Which meant people were borrowing the American Dream, not owning whatever version of the Dream they believed in. And it wasn’t reckless consumption that they were trying to finance–it was the basics of living, from gas, good, rent, school for the kids and health care costs. Now, credit is gone. Poof.
And retirement? Forget about it. As I mentioned recently, we are facing decades of crisis when it comes to retirement. So, don’t talk to me about "recovery" until we face that truth.
Which brings me to the debate about whether the president’s stimulus plan was too small. I argued that it was, as did people far smarter than me. But, "stimulus" is what it is: something that is an external shot-in-the-arm but, utlimately, short-term–you can’t stimulate forever from the outside, as it were.
The only way we get a long-term boost of energy for the economy is when we finally come to realize that "the economy" is not just facts and figures about stuff being made but real peoples’ lives.
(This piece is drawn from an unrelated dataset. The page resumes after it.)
crystal's heat is carried", "the_guest's_neighbours": [{"to": "4 O", "distance_Å": 1.42, "stretching_constant_eV_per_Å2": 10.9}], "Be's_neighbours_in_the_pure_crystal": [{"to": "3 O", "distance_Å": 1.64, "stretching_constant_eV_per_Å2": 5.5}, {"to": "1 O", "distance_Å": 1.65, "stretching_constant_eV_per_Å2": 5.1}], "principal_stiffnesses_against_moving_that_atom_alone_eV_per_Å2": {"C": [41.9, 43.0, 43.0], "Be in the pure crystal": [16.7, 17.8, 17.8]}}, "PBEsol": {"mean_conductivity_at_300_K_without_free_carriers_W_per_m_K": {"pure": 371, "1e17 per cm³": 370, "1e18 per cm³": 365, "1e19 per cm³": 323, "1e20 per cm³": 192, "1e21 per cm³": 92.8}, "defects_per_cm3_that_lower_it_by": {"a tenth": 7.3e+18, "half": 1.1e+20}, "with_1e20_defects_per_cm3": {"fall_at_300_K_percent": 48, "added_thermal_resistivity_at_300_K_m_K_per_kW": 2.5, "conductivity_at_300_K_with_part_of_the_scattering_W_per_m_K": {"the change of mass alone": 362, "the change of the bonds alone": 195}, "other_conductivities_W_per_m_K": {"across c, at 300 K": {"pure": 367, "with_defects": 194}, "along c, at 300 K": {"pure": 379, "with_defects": 189}, "at 200 K": {"pure": 751, "with_defects": 347}, "at 400 K": {"pure": 244, "with_defects": 142}, "at 600 K": {"pure": 141, "with_defects": 97.3}, "with boundaries that limit free paths to 20 nm, at 300 K": {"pure": 55.8, "with_defects": 40.6}, "with boundaries that limit free paths to 100 nm, at 300 K": {"pure": 158, "with_defects": 85.3}, "with boundaries that limit free paths to 1000 nm, at 300 K": {"pure": 302, "with_defects": 145}}, "below_which_half_of_the_heat_is_carried_by_relaxation_times_at_300_K": {"frequency_THz": {"pure": 10, "with_defects": 6.1}, "free_path_nm": {"pure": 91, "with_defects": 120}}, "mean_scattering_rates_of_phonons_at_300_K_per_ns": {"3 THz": {"by_the_defects": 0.22, "by_their_mass_alone": 0.0059, "by_their_bonds_alone": 0.2, "in_the_pure_crystal": 13}, "4 THz": {"by_the_defects": 0.83, "by_their_mass_alone": 0.019, "by_their_bonds_alone": 0.74, "in_the_pure_crystal": 22}, "6 THz": {"by_the_defects": 6.9, "by_their_mass_alone": 0.11, "by_their_bonds_alone": 6.0, "in_the_pure_crystal": 50}, "8 THz": {"by_the_defects": 38, "by_their_mass_alone": 0.45, "by_their_bonds_alone": 34, "in_the_pure_crystal": 70}, "12 THz": {"by_the_defects": 160, "by_their_mass_alone": 2.9, "by_their_bonds_alone": 150, "in_the_pure_crystal": 74}, "16 THz": {"by_the_defects": 220, "by_their_mass_alone": 2.9, "by_their_bonds_alone": 220, "in_the_pure_crystal": 94}}}, "resonance": "no clear one up to 19 THz, below which over 90% of the pure crystal's heat is carried", "the_guest's_neighbours": [{"to": "4 O", "distance_Å": 1.43, "stretching_constant_eV_per_Å2": 9.0}], "Be's_neighbours_in_the_pure_crystal": [{"to": "3 O", "distance_Å": 1.65, "stretching_constant_eV_per_Å2": 5.6}, {"to": "1 O", "distance_Å": 1.65, "stretching_constant_eV_per_Å2": 5.1}], "principal_stiffnesses_against_moving_that_atom_alone_eV_per_Å2": {"C": [37.1, 38.3, 38.3], "Be in the pure crystal": [16.0, 17.0, 17.0]}}}, "agreement": "At 300 K, 1e20 of these defects per cm³ lower the mean conductivity by 50% in r²SCAN, 51% in HSE06 and 48% in PBEsol. So the methods agree closely on the added resistivity, whose largest value is 1.13 times the smallest. Beside that of the Be that it replaces, the guest's mean stiffness is 136% higher in r²SCAN, 145% higher in HSE06 and 127% higher in PBEsol. In every method the change of the bonds alone scatters more than that of mass. In every method no clear resonance was found.", "structure": {"host": {"cell_in_Å": {"r²SCAN": {"a": 2.693, "c": 4.374}, "HSE06": {"a": 2.684, "c": 4.36}, "PBEsol": {"a": 2.694, "c": 4.376}}, "sites_in_r²SCAN": [["Be", "2b", 0.3333, 0.6667, 0.0001], ["O", "2b", 0.3333, 0.6667, 0.3779]], "starting_structure": "a measured one from the Crystallography Open Database"}, "the_guest's_place_in_r²SCAN_as_fractions_of_the_cell": [0.333, 0.667, 0.0], "nearby_atoms_in_r²SCAN_in_Å_from_the_guest_with_x_along_a_and_y_in_the_plane_of_a_and_b": [["C", 0.0, 0.0, 0.0], ["O", 1.16, -0.67, -0.47], ["O", 0.0, 1.34, -0.47], ["O", -1.16, -0.67, -0.47], ["O", 0.0, 0.0, 1.43], ["Be", 1.42, -0.82, 2.19], ["Be", 0.0, 1.64, 2.19], ["Be", -1.42, -0.82, 2.19], ["Be", -1.43, 2.35, 0.04], ["Be", 1.32, -2.41, 0.04], ["Be", 2.75, 0.06, 0.04], ["Be", 1.42, 2.35, 0.04], ["Be", -2.75, 0.06, 0.04], ["Be", -1.32, -2.41, 0.04], ["Be", 1.33, -0.77, -2.3], ["Be", 0.0, 1.53, -2.3], ["Be", -1.33, -0.77, -2.3], ["O", 0.0, 0.0, -2.77]]}, "notes": {"on all the methods": ["These values are for this defect alone, spread at random, with no clusters or precipitates. The higher concentrations may be far more than the crystal can dissolve.", "A charged defect comes with free carriers or with other defects that balance its charge, and their own scattering is left out, as is any heat that carriers conduct. For a shallow dopant, the free carriers can scatter more than the dopant does.", "The charge's pull on the ions is included only within the supercell. In 16 tests in r²SCAN, carrying it on to 11 Å by Coulomb's law typically raised the added resistivity by about 10% (from −4 to +21%), so it's probably a little low here, unless other charges screen that pull. The rates at the lowest frequencies typically rose by half, and at most nearly threefold, while some others fell. So a weak peak in the rates can come from that cut-off.", "Spin–orbit coupling is left out.", "In r²SCAN, the added resistivity at 1e20 per cm³ changes by 2% on the coarser mesh of wavevectors, by relaxation times, and by 3.4% if the second neighbours' own force constants come from the strain alone.", "The pure crystal's own force constants and scattering rates were calculated once beforehand, in 92 core-hours, which the runs below leave out.", "VASP prints its BRMIX warning once in a charged cell's first, rough run, since that starts from neutral atoms' density. That one is harmless."]}, "run_times": ["r²SCAN relaxation in VASP (72 atoms): 306 s on 32 vCPUs (Intel Xeon).", "r²SCAN relaxation in VASP, 2 runs (72 to 192 atoms): 48 to 759 s each on 16 vCPUs (AMD EPYC).", "r²SCAN force constants in VASP, 3 runs (72 to 192 atoms): 1,025 to 1,379 s each on 16 vCPUs (AMD EPYC, Intel Xeon).", "the change in the force constants, and the supercell's stability, 4 runs: 1 to 2 s each on 4 vCPUs (AMD EPYC, Intel Xeon).", "the T-matrix, and the Boltzmann equation in phono3py, 3 runs: 201 to 278 s each on 16 vCPUs (AMD EPYC).", "HSE06 relaxation in VASP (72 atoms): 262 s on 16 vCPUs (AMD EPYC).", "HSE06 force constants in VASP (72 atoms): 1,082 s on 16 vCPUs (AMD EPYC).", "PBEsol relaxation in VASP (72 atoms): 71 s on 16 vCPUs (AMD EPYC).", "PBEsol force constants in VASP (72 atoms): 148 s on 16 vCPUs (AMD EPYC)."]}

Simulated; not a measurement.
{"material": "amorphous SiO₂/largely crystalline HfO₂ with an oxide layer of 75% Pm and 25% Sn", "family": "dipole layers between amorphous silica and largely crystalline hafnia", "design": {"dopant": "Sn", "codopant": "Pm", "share": 75}, "added_cations_1e14_per_cm2": {"Pm": 5.44, "Sn": 1.81}, "method": "Learned potentials made this structure. NEP89 quenched the two films, and PET-MAD relaxed them, and then, with every mass set to 25 u, melted the middle of the stack at 5000 K, held it at 3200 K for 4.5 ps, cooled it to 1400 K in 9 ps and then to 100 K, and relaxed it. r²SCAN in our DFT code at 500 eV (PAW, Γ point, dipole correction) then relaxed it for up to 12 steps, towards 0.12 eV/Å. Atoms tagged 0 stayed where the potentials put them, and those tagged 2 moved as one body. The undoped stacks' and crystalline oxides' values were calculated beforehand in our DFT code, with the same PAW files. A threshold shift is the vacuum step of a blank, which is the same stack with a layer of HfO₂, less this stack's. The learned potential is poor for open 4f shells, so it melted La in place of Pm, and only the DFT relaxation tells the two apart. There Pm is trivalent, with its 4f electrons held in the core, so their levels are left out of the gap.", "check_against_measurements": "This method missed its check: for six elements, differences between mean shifts were 0.32 V off, where 0.25 was allowed and predicting no change gives 0.44. That supports a large change's direction, and not its size. The other quantities are unchecked. No measured shift was compared for Pm. No measured shift was compared for Sn.", "limits": "There is no silicon channel, gate metal or fixed charge, and the layer was put at the interface by hand. The potentials have no explicit long-range electrostatics. PET-MAD's energies favour large dipoles more than r²SCAN's do, so it probably exaggerates differences between layers. The slab's free faces can set its gap. The melt's height is fixed by an assumed volume for each oxide, which the added thickness mostly repeats.", "note": "This is one small glass. Its step scatters from glass to glass by 0.6 to 1.2 V, depending on the layer, so only the mean of many is a prediction. A state's shares are as our DFT code divides it among the atoms, and another division would give other shares.", "caution": "Some of these results are doubtful; see the notes after them.", "zero_of_the_shifts": "The blank only adds HfO₂ to HfO₂, which should shift nothing, yet its vacuum step lies 0.26 ± 0.05 V from that of the stack with no layer, for an unknown cause. So the zero of these shifts is unsure by about that much, and those from the blank were mostly more negative than the measured ones.", "threshold_shift_of_all_cells_V": {"mean": -0.425, "standard_error": 0.08, "cells": 123, "mean_from_the_stack_with_no_layer": -0.168}, "r2SCAN": {"vacuum_step_hafnia_less_silica_eV": 0.478, "slab_gap_eV": 2.058, "highest_filled_state_shares": {"Si": 0.0, "O": 0.96, "Hf": 0.04, "Pm": 0.0, "Sn": 0.0}, "lowest_empty_state_shares": {"Si": 0.08, "O": 0.55, "Hf": 0.0, "Pm": 0.01, "Sn": 0.35}, "threshold_shift_V": -2.499, "largest_force_left_eV_per_angstrom": 0.098, "dopants": {"Pm": {"effective_coordination_number": 5.11, "oxygen_bond_angstrom": 2.364, "share_of_its_oxygens_on_Si": 0.54, "share_of_its_oxygens_on_Hf": 0.58}, "Sn": {"effective_coordination_number": 5.24, "oxygen_bond_angstrom": 2.04, "share_of_its_oxygens_on_Si": 0.64, "share_of_its_oxygens_on_Hf": 0.36}}, "Si_O_Si_bridges": 39, "oxygens_on_one_Si": 18, "O_O_bonds": 0}, "structure_from_the_learned_potentials": {"cell_angstrom": [10.5, 10.5, 29.0], "elements": "Si O O Si O O Si O O O O O O O O O O O Si Si O Si O O O O Si Si O O Si O O Si Si O Si O Si Si O O O O Si Si O O O O O O O Si Si O O O Si Si Si O O Si O O O Si O O O Si O Hf Hf O Hf O O O Hf O O Hf O O O O O O Hf Hf Hf O O O O Hf O Hf Hf O O Hf Hf O O Hf O Hf Hf O Hf O Hf O Hf O O O O O Hf O O Hf O O O Hf O O O O O O O O O O O Hf O Hf O O Pm Pm O Sn O O Pm O O O Pm Pm O O O O Pm O Sn", "tags": "110110010111001001101111011001000100010100000111100100100011011010001010111222122112212221121211222211121221122221121111221122121121211221221112111111111111111111111", "positions_angstrom": [[6.004, 7.838, 11.315], [4.414, 8.05, 11.17], [6.627, 9.704, 5.261], [2.38, 2.953, 14.966], [8.866, 6.13, 11.735], [6.718, 4.893, 7.455], [4.509, 2.993, 8.168], [5.879, 2.931, 9.032], [7.6, 8.615, 7.552], [1.025, 4.248, 11.054], [7.106, 4.02, 12.478], [4.02, 10.076, 9.83], [5.556, 5.339, 5.117], [1.045, 4.351, 5.778], [0.594, 0.502, 9.484], [8.348, 3.036, 8.118], [1.243, 9.675, 5.392], [7.559, 4.724, 9.996], [2.173, 8.883, 13.117], [0.204, 8.68, 6.168], [6.89, 8.071, 9.987], [6.109, 10.438, 13.068], [5.104, 0.671, 11.987], [1.557, 8.502, 9.936], [4.457, 6.346, 7.237], [5.331, 10.303, 14.478], [2.875, 7.81, 10.725], [7.862, 9.688, 6.337], [9.864, 2.401, 6.081], [2.687, 9.99, 12.005], [4.021, 10.445, 8.277], [7.293, 3.114, 5.67], [2.915, 6.08, 5.144], [0.698, 3.515, 12.536], [3.371, 5.82, 8.3], [4.822, 3.277, 6.588], [7.117, 3.914, 8.698], [3.295, 4.161, 15.523], [1.555, 5.878, 6.034], [7.517, 5.238, 11.546], [3.652, 4.265, 8.717], [3.831, 10.454, 5.157], [1.917, 5.953, 7.615], [3.85, 1.557, 8.367], [6.113, 4.17, 6.116], [3.685, 0.48, 11.202], [8.929, 6.679, 8.726], [9.323, 10.084, 15.57], [7.598, 0.487, 13.326], [1.891, 1.73, 6.01], [5.171, 9.845, 7.296], [3.113, 6.541, 9.727], [8.015, 0.734, 6.826], [0.844, 2.901, 6.514], [9.457, 5.242, 14.726], [9.223, 9.119, 5.66], [2.683, 10.059, 7.442], [0.941, 3.118, 8.128], [0.364, 9.459, 9.283], [8.179, 8.067, 8.971], [2.395, 0.167, 5.955], [2.955, 1.874, 10.846], [0.774, 9.351, 13.732], [8.362, 2.306, 6.647], [0.172, 2.123, 11.873], [4.749, 7.971, 5.238], [0.517, 7.113, 5.776], [4.431, 6.442, 5.623], [3.279, 8.712, 14.233], [0.293, 8.938, 7.775], [9.384, 8.933, 9.85], [5.069, 9.499, 5.696], [10.446, 0.347, 20.259], [5.545, 1.987, 19.578], [7.784, 9.539, 16.845], [3.724, 9.039, 22.063], [4.842, 7.29, 22.352], [6.207, 0.287, 23.824], [5.003, 7.381, 20.202], [3.723, 5.544, 22.064], [4.84, 0.289, 22.349], [1.478, 5.484, 17.757], [4.982, 0.147, 20.139], [7.505, 9.033, 23.453], [3.724, 2.041, 22.062], [4.096, 7.65, 17.304], [8.975, 5.536, 22.064], [6.251, 2.033, 21.866], [8.65, 0.283, 23.875], [0.987, 2.649, 15.721], [0.529, 3.502, 17.604], [2.257, 9.037, 23.457], [5.632, 5.594, 19.761], [3.4, 3.791, 23.876], [6.956, 0.766, 16.497], [4.857, 2.12, 17.789], [8.649, 3.782, 23.874], [4.839, 3.792, 22.35], [8.654, 7.285, 23.881], [7.502, 2.032, 23.45], [4.238, 8.997, 18.978], [4.128, 10.024, 16.839], [5.083, 5.272, 17.872], [2.254, 2.039, 23.452], [0.399, 6.885, 16.731], [0.958, 3.79, 23.826], [8.976, 9.033, 22.063], [1.046, 8.963, 19.662], [2.651, 7.938, 19.563], [10.094, 7.285, 22.355], [10.09, 3.784, 22.35], [1.005, 9.028, 21.873], [7.505, 5.534, 23.453], [6.848, 8.292, 15.491], [8.17, 8.001, 19.341], [3.406, 7.292, 23.883], [1.584, 1.708, 19.771], [3.174, 1.539, 15.097], [6.447, 8.662, 18.264], [2.256, 3.082, 18.585], [6.253, 9.031, 21.869], [6.212, 7.285, 23.826], [3.342, 5.799, 16.801], [4.904, 3.775, 20.272], [6.208, 3.788, 23.824], [2.254, 5.54, 23.456], [0.606, 1.244, 17.939], [1.001, 2.033, 21.868], [2.016, 6.903, 15.699], [9.134, 1.478, 18.892], [6.252, 5.535, 21.868], [9.988, 7.632, 20.132], [1.002, 5.533, 21.87], [10.324, 3.05, 19.584], [8.654, 9.958, 18.648], [3.4, 0.291, 23.874], [8.974, 2.032, 22.06], [8.818, 7.566, 17.458], [0.963, 7.284, 23.831], [0.959, 0.289, 23.825], [7.442, 6.103, 19.185], [4.734, 8.456, 15.54], [7.425, 2.195, 19.397], [10.09, 0.284, 22.35], [6.472, 8.893, 12.478], [9.719, 6.853, 14.714], [8.994, 8.902, 13.655], [8.218, 2.18, 15.065], [9.11, 2.598, 17.174], [1.152, 2.312, 10.04], [10.145, 4.287, 13.547], [6.232, 6.306, 11.825], [0.017, 6.22, 10.156], [5.91, 2.692, 14.946], [4.948, 6.325, 15.25], [2.08, 7.505, 12.134], [1.373, 10.486, 16.204], [6.99, 6.136, 16.72], [2.088, 3.358, 13.389], [0.795, 8.697, 17.611], [7.887, 4.835, 14.888], [2.509, 10.46, 19.345], [5.285, 4.471, 13.796], [10.071, 4.948, 16.225], [4.987, 1.24, 16.056]]}, "structure_after_r2SCAN": {"cell_angstrom": [10.5, 10.5, 29.0], "elements": "Si O O Si O O Si O O O O O O O O O O O Si Si O Si O O O O Si Si O O Si O O Si Si O Si O Si Si O O O O Si Si O O O O O O O Si Si O O O Si Si Si O O Si O O O Si O O O Si O Hf Hf O Hf O O O Hf O O Hf O O O O O O Hf Hf Hf O O O O Hf O Hf Hf O O Hf Hf O O Hf O Hf Hf O Hf O Hf O Hf O O O O O Hf O O Hf O O O Hf O O O O O O O O O O O Hf O Hf O O Pm Pm O Sn O O Pm O O O Pm Pm O O O O Pm O Sn", "tags": "110110010111001001101111011001000100010100000111100100100011011010001010111222122112212221121211222211121221122221121111221122121121211221221112111111111111111111111", "positions_angstrom": [[6.034, 7.703, 11.227], [4.455, 7.964, 11.186], [6.627, 9.704, 5.261], [2.412, 2.732, 14.747], [8.889, 6.147, 11.714], [6.718, 4.893, 7.455], [4.509, 2.993, 8.168], [5.873, 2.945, 9.038], [7.6, 8.615, 7.552], [0.927, 4.218, 10.993], [7.23, 3.908, 12.336], [3.963, 9.947, 9.781], [5.556, 5.339, 5.117], [1.045, 4.351, 5.778], [0.555, 0.464, 9.408], [8.348, 3.036, 8.118], [1.243, 9.675, 5.392], [7.605, 4.781, 9.926], [2.037, 8.677, 13.069], [0.204, 8.68, 6.168], [6.868, 7.854, 9.857], [6.148, 10.319, 12.899], [5.113, 0.552, 11.84], [1.457, 8.432, 9.967], [4.457, 6.346, 7.237], [5.268, 10.058, 14.22], [2.887, 7.854, 10.729], [7.862, 9.688, 6.337], [9.864, 2.401, 6.081], [2.715, 9.696, 11.898], [4.021, 10.445, 8.277], [7.293, 3.114, 5.67], [2.915, 6.08, 5.144], [0.593, 3.411, 12.445], [3.371, 5.82, 8.3], [4.822, 3.277, 6.588], [7.117, 3.914, 8.698], [3.461, 3.88, 15.202], [1.555, 5.878, 6.034], [7.577, 5.197, 11.497], [3.652, 4.265, 8.717], [3.831, 10.454, 5.157], [1.917, 5.953, 7.615], [3.85, 1.557, 8.367], [6.113, 4.17, 6.116], [3.649, 0.336, 11.17], [9.086, 6.671, 8.691], [9.327, 9.974, 15.431], [7.623, 0.351, 13.216], [1.891, 1.73, 6.01], [5.171, 9.845, 7.296], [3.131, 6.607, 9.68], [8.015, 0.734, 6.826], [0.844, 2.901, 6.514], [9.325, 5.015, 14.652], [9.223, 9.119, 5.66], [2.683, 10.059, 7.442], [0.941, 3.118, 8.128], [0.305, 9.418, 9.291], [8.213, 7.984, 8.931], [2.395, 0.167, 5.955], [2.856, 1.684, 10.818], [0.579, 9.158, 13.478], [8.362, 2.306, 6.647], [0.053, 2.056, 11.723], [4.749, 7.971, 5.238], [0.517, 7.113, 5.776], [4.431, 6.442, 5.623], [2.998, 8.666, 14.326], [0.293, 8.938, 7.775], [9.319, 8.921, 9.84], [5.069, 9.499, 5.696], [10.582, -0.097, 19.883], [5.684, 1.572, 19.235], [7.802, 9.32, 16.711], [3.891, 8.54, 21.665], [5.008, 6.791, 21.954], [6.373, -0.212, 23.426], [5.126, 6.899, 19.825], [3.89, 5.045, 21.666], [5.006, -0.21, 21.952], [1.524, 5.233, 17.509], [5.188, -0.312, 19.763], [7.672, 8.534, 23.055], [3.891, 1.542, 21.664], [3.988, 7.377, 16.95], [9.141, 5.037, 21.666], [6.418, 1.534, 21.468], [8.816, -0.216, 23.477], [1.032, 2.547, 15.549], [0.543, 3.27, 17.437], [2.423, 8.538, 23.059], [5.783, 5.129, 19.384], [3.567, 3.292, 23.478], [6.923, 0.53, 16.325], [4.828, 1.88, 17.536], [8.816, 3.283, 23.476], [5.006, 3.293, 21.952], [8.821, 6.786, 23.483], [7.668, 1.533, 23.052], [4.336, 8.595, 18.676], [4.338, 9.735, 16.665], [5.169, 5.032, 17.495], [2.42, 1.54, 23.054], [0.416, 6.614, 16.477], [1.124, 3.291, 23.428], [9.143, 8.534, 21.665], [1.178, 8.566, 19.303], [2.743, 7.508, 19.224], [10.26, 6.786, 21.957], [10.256, 3.285, 21.953], [1.172, 8.529, 21.475], [7.671, 5.035, 23.055], [6.968, 8.166, 15.189], [8.213, 7.723, 19.212], [3.572, 6.793, 23.485], [1.728, 1.302, 19.418], [3.097, 1.253, 14.882], [6.445, 8.196, 17.877], [2.291, 2.794, 18.307], [6.419, 8.532, 21.471], [6.379, 6.786, 23.428], [3.342, 5.512, 16.509], [5.006, 3.326, 19.894], [6.374, 3.289, 23.426], [2.42, 5.041, 23.058], [0.647, 0.947, 17.682], [1.168, 1.534, 21.47], [1.937, 6.418, 15.313], [9.2, 1.215, 18.743], [6.419, 5.036, 21.47], [10.092, 7.23, 19.692], [1.169, 5.034, 21.472], [10.407, 2.725, 19.444], [8.439, 9.737, 18.602], [3.567, -0.208, 23.476], [9.14, 1.533, 21.662], [8.87, 7.455, 17.236], [1.129, 6.785, 23.433], [1.125, -0.21, 23.427], [7.56, 5.813, 18.844], [4.732, 8.255, 15.285], [7.501, 2.09, 19.031], [10.257, -0.215, 21.953], [6.6, 8.802, 12.29], [9.586, 6.622, 14.586], [8.806, 8.674, 13.616], [8.162, 1.894, 15.001], [9.189, 2.271, 16.995], [1.094, 2.256, 9.988], [10.027, 4.093, 13.477], [6.259, 6.197, 11.801], [0.067, 6.254, 10.256], [5.922, 2.351, 14.675], [5.024, 6.205, 14.965], [2.081, 7.32, 12.08], [1.218, 10.271, 15.879], [7.014, 6.129, 16.541], [2.002, 3.158, 13.208], [0.915, 8.453, 17.216], [7.753, 4.602, 14.83], [2.659, 10.065, 19.042], [5.534, 4.314, 13.784], [9.932, 4.733, 16.145], [4.95, 0.997, 15.823]]}, "notes_on_the_results": {"known_limit": "Where our DFT code holds a lanthanide's 4f shell in the core, it uses pslibrary's PAW files with an added f projector. That projector was set by agreement with VASP, so a repeat in VASP isn't wholly independent. "}, "run_times": ["melt and quench of 2 cells with the learned potential PET-MAD, 64 runs (165 atoms): 2,199 to 6,314 s each on 4 vCPUs (AMD EPYC, Intel Xeon).", "r²SCAN relaxation in our DFT code, 126 runs (165 atoms): 157 to 1,215 s each on 16 vCPUs (AMD EPYC, Intel Xeon).", "HSE06 single point in our DFT code, 4 runs (165 atoms): 413 to 1,012 s each on 16 vCPUs (AMD EPYC, Intel Xeon)."]}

If you tell me that we are in a "recovery" because the Gross Domestic Product is not dropping anymore, I still don’t feel any better if it’s not clear that the overwhelming numbers of real people are more secure and not worrying every day about getting by.
And that day is not going to come soon.
Unless.
Unless we have a serious discussion about, among other things, poverty, about the scandal of the minimum wage, about why our political leaders are too afraid to send the health insurance industry packing, about the insanity of a trade policy based on hammering down wages around the globe, and about the unbelievable spectacle of states and cities disintegrating because we won’t reinstitute a progressive tax system.